*GOAL OF THE EXERCISE*
If a line of the data below holds the word "uniaxial", list it.

.....

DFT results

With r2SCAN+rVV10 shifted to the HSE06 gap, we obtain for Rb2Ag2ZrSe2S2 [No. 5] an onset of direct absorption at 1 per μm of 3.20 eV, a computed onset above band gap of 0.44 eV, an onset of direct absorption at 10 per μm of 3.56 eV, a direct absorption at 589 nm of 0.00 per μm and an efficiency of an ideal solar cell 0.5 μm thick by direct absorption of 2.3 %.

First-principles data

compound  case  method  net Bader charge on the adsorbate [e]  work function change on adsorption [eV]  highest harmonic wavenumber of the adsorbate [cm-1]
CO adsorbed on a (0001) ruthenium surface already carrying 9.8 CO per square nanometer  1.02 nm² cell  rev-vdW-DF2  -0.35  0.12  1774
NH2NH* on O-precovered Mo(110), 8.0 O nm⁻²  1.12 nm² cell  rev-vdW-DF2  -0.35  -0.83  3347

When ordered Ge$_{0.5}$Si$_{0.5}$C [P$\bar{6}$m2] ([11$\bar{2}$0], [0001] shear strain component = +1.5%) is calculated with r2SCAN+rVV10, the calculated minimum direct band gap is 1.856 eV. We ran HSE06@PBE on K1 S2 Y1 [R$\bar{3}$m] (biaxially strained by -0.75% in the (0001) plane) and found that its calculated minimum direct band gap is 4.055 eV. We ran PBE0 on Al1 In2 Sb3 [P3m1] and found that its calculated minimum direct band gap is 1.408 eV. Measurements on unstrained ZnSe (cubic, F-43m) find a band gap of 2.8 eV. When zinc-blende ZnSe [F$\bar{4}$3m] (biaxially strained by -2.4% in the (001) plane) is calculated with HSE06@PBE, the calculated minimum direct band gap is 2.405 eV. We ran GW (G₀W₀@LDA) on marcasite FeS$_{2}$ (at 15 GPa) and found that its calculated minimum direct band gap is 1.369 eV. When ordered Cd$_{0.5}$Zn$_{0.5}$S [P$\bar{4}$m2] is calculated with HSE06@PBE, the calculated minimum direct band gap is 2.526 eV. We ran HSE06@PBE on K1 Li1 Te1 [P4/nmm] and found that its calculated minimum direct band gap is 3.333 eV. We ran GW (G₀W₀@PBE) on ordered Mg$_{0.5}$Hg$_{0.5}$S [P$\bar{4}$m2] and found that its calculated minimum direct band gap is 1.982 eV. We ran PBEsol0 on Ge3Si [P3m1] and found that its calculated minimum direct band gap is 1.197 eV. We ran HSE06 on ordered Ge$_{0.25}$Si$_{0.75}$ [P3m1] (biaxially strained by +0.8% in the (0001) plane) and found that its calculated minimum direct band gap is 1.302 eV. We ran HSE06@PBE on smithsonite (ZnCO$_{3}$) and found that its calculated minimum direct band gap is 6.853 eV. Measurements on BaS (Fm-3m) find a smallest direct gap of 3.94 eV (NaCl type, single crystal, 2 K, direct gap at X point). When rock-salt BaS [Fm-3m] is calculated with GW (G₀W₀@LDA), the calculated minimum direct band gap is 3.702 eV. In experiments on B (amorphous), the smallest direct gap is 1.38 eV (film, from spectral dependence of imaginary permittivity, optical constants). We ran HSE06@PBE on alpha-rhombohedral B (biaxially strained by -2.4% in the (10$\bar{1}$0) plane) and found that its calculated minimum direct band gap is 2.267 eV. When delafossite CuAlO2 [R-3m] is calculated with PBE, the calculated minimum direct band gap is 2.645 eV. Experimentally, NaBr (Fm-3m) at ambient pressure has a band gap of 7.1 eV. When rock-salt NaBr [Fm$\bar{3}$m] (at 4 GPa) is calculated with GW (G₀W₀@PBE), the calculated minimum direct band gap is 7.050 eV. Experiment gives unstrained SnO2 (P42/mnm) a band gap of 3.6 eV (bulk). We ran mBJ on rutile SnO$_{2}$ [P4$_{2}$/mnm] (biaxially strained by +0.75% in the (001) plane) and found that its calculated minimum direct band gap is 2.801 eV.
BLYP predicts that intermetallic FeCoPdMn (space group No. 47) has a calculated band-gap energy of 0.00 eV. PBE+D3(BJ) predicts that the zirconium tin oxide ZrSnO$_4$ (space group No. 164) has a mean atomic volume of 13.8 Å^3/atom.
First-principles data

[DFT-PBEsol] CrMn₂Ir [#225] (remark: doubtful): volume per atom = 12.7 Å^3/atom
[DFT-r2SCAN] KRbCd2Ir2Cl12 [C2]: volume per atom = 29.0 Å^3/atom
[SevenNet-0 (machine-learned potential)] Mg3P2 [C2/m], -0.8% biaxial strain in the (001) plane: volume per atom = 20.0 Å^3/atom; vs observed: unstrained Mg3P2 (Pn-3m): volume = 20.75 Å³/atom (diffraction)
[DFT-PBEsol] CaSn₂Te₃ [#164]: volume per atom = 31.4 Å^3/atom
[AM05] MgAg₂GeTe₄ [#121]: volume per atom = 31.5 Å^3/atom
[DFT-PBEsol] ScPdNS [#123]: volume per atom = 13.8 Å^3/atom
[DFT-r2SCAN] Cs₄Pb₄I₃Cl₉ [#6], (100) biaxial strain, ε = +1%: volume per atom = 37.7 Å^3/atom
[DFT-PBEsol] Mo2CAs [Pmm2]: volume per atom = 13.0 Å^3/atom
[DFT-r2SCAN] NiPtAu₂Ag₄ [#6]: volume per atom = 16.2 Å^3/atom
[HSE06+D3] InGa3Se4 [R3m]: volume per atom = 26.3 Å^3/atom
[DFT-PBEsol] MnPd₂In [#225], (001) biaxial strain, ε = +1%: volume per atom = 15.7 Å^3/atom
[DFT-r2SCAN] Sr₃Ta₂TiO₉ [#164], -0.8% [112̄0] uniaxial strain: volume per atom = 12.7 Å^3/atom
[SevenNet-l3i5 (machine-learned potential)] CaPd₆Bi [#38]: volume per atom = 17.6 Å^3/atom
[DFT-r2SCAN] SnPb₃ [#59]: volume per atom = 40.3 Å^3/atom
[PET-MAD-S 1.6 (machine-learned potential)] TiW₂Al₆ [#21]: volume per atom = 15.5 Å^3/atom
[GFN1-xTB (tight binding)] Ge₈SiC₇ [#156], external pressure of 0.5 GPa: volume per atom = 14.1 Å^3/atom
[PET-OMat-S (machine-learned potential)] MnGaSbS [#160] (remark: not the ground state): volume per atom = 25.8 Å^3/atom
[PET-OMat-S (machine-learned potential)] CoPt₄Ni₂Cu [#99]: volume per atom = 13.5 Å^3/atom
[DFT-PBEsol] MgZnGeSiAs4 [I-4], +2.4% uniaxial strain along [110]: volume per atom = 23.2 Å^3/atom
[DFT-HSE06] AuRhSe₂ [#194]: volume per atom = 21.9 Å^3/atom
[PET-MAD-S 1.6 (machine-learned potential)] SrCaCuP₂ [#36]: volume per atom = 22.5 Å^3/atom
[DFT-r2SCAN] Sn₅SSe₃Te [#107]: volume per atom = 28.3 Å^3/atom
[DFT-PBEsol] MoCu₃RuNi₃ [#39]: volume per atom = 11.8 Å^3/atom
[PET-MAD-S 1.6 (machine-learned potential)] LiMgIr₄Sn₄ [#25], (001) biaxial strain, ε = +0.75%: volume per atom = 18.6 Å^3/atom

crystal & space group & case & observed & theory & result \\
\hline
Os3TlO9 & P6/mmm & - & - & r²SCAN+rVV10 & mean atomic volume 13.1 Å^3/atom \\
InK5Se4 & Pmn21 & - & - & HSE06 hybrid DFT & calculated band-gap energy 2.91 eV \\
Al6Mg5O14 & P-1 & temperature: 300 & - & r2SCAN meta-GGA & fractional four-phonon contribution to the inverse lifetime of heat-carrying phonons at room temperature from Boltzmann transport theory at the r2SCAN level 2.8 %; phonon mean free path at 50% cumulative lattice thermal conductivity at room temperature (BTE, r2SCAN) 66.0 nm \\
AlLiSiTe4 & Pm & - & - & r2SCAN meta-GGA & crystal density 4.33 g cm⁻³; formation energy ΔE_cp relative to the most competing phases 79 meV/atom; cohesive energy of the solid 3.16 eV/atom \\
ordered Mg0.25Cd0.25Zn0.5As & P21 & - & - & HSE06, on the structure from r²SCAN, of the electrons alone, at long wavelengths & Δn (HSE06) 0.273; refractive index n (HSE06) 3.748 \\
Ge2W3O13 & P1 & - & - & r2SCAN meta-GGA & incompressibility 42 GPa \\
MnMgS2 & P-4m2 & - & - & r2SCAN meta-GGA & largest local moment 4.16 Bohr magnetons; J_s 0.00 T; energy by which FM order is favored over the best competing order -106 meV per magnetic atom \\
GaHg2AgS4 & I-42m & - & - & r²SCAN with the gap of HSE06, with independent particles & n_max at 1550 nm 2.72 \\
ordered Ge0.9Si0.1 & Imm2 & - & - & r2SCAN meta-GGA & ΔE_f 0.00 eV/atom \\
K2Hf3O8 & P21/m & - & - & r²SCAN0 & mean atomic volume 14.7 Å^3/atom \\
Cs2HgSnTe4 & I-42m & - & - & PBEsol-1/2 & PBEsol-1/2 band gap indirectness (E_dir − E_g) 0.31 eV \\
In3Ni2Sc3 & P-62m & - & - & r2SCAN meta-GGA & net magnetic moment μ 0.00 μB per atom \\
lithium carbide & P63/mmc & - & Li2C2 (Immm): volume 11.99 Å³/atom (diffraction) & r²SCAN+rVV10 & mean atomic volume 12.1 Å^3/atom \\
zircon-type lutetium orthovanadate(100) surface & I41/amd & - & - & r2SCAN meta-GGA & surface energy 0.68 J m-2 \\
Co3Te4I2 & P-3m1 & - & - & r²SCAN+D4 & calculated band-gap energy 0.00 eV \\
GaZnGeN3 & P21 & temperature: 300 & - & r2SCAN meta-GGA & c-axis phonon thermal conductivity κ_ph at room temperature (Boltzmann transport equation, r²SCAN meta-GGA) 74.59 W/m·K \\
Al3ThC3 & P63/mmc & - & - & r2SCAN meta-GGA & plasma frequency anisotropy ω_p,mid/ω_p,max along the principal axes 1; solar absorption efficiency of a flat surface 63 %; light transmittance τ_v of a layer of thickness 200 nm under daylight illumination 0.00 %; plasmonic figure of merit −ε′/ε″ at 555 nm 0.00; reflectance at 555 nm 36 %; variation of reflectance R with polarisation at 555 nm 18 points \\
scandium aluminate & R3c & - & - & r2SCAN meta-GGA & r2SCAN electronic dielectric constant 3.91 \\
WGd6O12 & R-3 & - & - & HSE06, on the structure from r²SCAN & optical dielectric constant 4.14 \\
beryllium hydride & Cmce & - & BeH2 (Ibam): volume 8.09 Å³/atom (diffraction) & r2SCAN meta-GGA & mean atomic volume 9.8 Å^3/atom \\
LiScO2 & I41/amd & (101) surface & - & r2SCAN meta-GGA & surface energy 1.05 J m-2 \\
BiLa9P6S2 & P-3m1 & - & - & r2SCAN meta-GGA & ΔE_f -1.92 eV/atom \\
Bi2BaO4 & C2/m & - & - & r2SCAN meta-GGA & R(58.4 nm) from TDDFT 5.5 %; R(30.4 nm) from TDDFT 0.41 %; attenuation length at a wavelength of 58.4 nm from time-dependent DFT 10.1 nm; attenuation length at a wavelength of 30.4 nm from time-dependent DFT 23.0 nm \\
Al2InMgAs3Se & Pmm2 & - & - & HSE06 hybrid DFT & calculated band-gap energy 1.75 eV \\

.....

*ANSWER FOR THIS EXERCISE*
[DFT-r2SCAN] Sr₃Ta₂TiO₉ [#164], -0.8% [112̄0] uniaxial strain: volume per atom = 12.7 Å^3/atom
[DFT-PBEsol] MgZnGeSiAs4 [I-4], +2.4% uniaxial strain along [110]: volume per atom = 23.2 Å^3/atom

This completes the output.